▸ REQUIRED WORK:
According to the article on banking culture and individual behaviour, to which body did Mark Carney give a speech in November 2014?
:: DOCUMENT TEXT ::
St Paul's Institute

Mutual Dependence - Banking Culture and Individual Behaviour (Part I)

by Seth Thomas

Posted: 20 Jan 2015

December 2014


Not even the recent near-death experience of the global financial system seems to have changed the behaviour of some individuals working in the financial markets. How do we change banking culture and when are we going to truly put individual behaviour at the centre of restoring trust in the banking system?

The recent foreign exchange scandal takes its place in a long line of other market-based abuses including 2012 revelations about Libor rate fixing. However, what is particularly disturbing is these recent problems occurred in the years following the financial crisis and at firms which had received direct - or systemic - support from taxpayers. In other words, these traders repaid society for saving their institutions and jobs, by manipulating the public markets for personal gain. Their actions spoke of individuals who understood little about personal responsibility, trust and professional behaviour. But it also spoke of wider problems in financial institutions centred on poor cultural practices.

In November 2014, Mark Carney in a speech to the Monetary Authority of Singapore said:

"the succession of scandals mean it is simply untenable now to argue that the problem is one of a few bad apples. The issue is with the barrels in which they are stored. Leaders and senior managers must be personally responsible for setting the cultural norms of their institutions."

In parallel, earlier this year Richard Lambert's Banking Standards Review was released. It recommended that a Banking Standards Review Council ('BSRC') should:

"act as an independent champion of better banking standards in the UK, and be driven by the interests of customers and of the wider group of stakeholders with a concern for the well-being of the British banking system."

It decided to take the approach to raise standards through engagement with the collective leadership of financial institutions rather than the individuals who staff them, noting that it did not wish to duplicate the work of existing professional bodies. So given this renewed focus on institution-level culture, how important is the role of individual behaviour in banking culture?
:::
:: INPUT DATA ::
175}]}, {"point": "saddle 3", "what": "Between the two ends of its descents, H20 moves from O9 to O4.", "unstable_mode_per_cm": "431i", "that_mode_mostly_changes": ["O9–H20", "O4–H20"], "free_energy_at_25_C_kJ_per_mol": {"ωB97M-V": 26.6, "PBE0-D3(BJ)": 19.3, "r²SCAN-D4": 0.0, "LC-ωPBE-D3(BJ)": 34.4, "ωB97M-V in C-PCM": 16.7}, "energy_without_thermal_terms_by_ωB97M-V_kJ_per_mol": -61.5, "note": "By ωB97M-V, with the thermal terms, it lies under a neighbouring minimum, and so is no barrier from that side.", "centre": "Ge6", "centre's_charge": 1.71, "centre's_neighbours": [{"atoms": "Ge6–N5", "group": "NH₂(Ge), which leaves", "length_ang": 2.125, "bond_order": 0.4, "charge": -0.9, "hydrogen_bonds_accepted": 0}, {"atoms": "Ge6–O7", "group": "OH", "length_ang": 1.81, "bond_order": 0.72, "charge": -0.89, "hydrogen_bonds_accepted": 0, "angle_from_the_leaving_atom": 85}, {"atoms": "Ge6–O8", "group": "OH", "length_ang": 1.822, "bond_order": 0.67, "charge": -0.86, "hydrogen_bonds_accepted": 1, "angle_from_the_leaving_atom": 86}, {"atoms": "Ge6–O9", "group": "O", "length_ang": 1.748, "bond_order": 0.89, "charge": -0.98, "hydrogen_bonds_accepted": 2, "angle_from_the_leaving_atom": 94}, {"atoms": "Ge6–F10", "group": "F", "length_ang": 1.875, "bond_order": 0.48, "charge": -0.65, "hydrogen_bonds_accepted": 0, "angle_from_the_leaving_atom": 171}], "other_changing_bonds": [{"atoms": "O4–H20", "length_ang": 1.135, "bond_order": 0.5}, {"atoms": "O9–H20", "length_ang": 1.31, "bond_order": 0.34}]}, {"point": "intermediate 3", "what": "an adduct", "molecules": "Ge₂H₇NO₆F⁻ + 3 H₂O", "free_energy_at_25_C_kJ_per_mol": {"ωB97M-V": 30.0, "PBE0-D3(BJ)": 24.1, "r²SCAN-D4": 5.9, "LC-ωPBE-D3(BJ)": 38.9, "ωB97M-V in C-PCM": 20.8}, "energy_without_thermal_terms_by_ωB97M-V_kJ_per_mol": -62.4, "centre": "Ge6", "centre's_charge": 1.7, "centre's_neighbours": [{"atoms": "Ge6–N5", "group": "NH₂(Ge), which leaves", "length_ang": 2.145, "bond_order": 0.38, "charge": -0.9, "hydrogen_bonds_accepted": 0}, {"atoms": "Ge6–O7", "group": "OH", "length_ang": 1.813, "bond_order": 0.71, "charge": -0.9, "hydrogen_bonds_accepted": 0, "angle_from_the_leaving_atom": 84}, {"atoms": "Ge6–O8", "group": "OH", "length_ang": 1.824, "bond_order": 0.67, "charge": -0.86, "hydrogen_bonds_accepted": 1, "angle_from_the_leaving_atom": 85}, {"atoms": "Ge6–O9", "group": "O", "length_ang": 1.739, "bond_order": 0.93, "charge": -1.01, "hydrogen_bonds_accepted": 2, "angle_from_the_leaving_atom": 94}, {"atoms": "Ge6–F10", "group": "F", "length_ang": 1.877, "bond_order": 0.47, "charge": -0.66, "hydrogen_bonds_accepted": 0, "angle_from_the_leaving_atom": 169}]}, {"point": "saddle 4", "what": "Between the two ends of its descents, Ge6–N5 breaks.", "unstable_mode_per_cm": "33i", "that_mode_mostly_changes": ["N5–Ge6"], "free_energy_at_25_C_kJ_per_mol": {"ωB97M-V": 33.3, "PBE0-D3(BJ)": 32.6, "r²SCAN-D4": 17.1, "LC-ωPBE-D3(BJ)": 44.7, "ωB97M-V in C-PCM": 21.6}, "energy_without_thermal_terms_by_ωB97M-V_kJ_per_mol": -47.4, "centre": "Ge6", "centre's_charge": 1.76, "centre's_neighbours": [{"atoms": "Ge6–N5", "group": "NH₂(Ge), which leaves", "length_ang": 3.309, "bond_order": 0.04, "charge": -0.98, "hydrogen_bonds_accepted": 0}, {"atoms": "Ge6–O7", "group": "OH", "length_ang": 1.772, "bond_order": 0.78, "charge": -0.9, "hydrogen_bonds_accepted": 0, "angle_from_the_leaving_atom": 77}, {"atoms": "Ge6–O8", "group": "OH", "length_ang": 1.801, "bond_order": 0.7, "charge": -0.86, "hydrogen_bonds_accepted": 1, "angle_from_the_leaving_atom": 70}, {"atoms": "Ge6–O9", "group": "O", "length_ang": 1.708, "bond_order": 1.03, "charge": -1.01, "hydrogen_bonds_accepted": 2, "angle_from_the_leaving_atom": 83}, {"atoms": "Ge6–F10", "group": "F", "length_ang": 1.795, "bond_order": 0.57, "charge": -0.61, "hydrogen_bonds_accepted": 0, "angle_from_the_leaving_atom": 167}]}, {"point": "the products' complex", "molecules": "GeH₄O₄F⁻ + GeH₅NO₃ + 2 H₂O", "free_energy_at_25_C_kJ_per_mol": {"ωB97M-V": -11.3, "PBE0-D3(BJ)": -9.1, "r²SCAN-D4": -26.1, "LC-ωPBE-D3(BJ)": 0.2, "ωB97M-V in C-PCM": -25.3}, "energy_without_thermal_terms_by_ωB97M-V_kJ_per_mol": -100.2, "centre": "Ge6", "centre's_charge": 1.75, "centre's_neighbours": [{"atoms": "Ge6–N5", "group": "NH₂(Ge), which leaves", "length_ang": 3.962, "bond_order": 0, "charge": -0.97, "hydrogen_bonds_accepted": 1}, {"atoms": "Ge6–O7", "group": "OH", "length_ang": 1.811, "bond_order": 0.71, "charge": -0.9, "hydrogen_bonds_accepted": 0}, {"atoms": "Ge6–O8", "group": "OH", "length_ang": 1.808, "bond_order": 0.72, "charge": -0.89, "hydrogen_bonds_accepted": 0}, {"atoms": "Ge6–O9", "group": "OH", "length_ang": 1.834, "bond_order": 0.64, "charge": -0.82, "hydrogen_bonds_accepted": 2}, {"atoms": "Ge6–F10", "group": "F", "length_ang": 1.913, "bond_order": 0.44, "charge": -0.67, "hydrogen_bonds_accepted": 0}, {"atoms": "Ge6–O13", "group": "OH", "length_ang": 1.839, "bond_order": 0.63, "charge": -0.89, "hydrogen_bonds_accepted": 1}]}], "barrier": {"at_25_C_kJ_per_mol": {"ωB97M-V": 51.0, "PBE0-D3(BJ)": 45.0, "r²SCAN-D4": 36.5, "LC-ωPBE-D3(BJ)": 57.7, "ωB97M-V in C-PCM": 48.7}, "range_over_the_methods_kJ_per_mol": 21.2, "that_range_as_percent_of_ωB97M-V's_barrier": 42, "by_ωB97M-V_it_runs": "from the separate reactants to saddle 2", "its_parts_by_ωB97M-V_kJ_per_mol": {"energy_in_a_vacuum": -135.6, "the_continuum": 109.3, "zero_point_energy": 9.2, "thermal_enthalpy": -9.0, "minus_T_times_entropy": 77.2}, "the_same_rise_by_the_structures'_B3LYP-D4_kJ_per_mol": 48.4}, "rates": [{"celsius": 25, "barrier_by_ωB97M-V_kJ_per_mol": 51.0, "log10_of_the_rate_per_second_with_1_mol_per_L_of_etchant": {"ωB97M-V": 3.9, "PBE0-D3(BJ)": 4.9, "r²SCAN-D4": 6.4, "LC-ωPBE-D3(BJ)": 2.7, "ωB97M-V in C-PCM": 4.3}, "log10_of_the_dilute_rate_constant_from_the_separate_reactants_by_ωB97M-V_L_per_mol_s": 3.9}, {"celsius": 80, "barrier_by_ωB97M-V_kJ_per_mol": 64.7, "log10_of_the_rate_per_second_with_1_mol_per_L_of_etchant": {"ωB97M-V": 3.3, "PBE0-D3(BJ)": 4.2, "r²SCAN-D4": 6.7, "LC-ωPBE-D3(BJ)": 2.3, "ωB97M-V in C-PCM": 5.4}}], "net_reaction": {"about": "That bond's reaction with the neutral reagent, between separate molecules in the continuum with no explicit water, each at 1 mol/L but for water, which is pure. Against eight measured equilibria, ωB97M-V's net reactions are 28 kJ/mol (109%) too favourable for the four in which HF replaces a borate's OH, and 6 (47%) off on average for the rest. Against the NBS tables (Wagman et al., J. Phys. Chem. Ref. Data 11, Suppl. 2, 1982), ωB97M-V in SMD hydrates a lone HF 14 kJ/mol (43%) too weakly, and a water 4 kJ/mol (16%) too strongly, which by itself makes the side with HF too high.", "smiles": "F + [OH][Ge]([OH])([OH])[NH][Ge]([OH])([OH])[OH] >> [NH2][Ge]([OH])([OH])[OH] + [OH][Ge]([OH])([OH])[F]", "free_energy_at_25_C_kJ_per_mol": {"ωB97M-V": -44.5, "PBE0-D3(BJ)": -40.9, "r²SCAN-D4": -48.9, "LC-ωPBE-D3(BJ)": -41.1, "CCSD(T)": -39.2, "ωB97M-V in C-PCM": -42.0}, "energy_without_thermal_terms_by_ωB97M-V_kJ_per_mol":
:::
▸ WRITTEN REPLY:
The Monetary Authority of Singapore.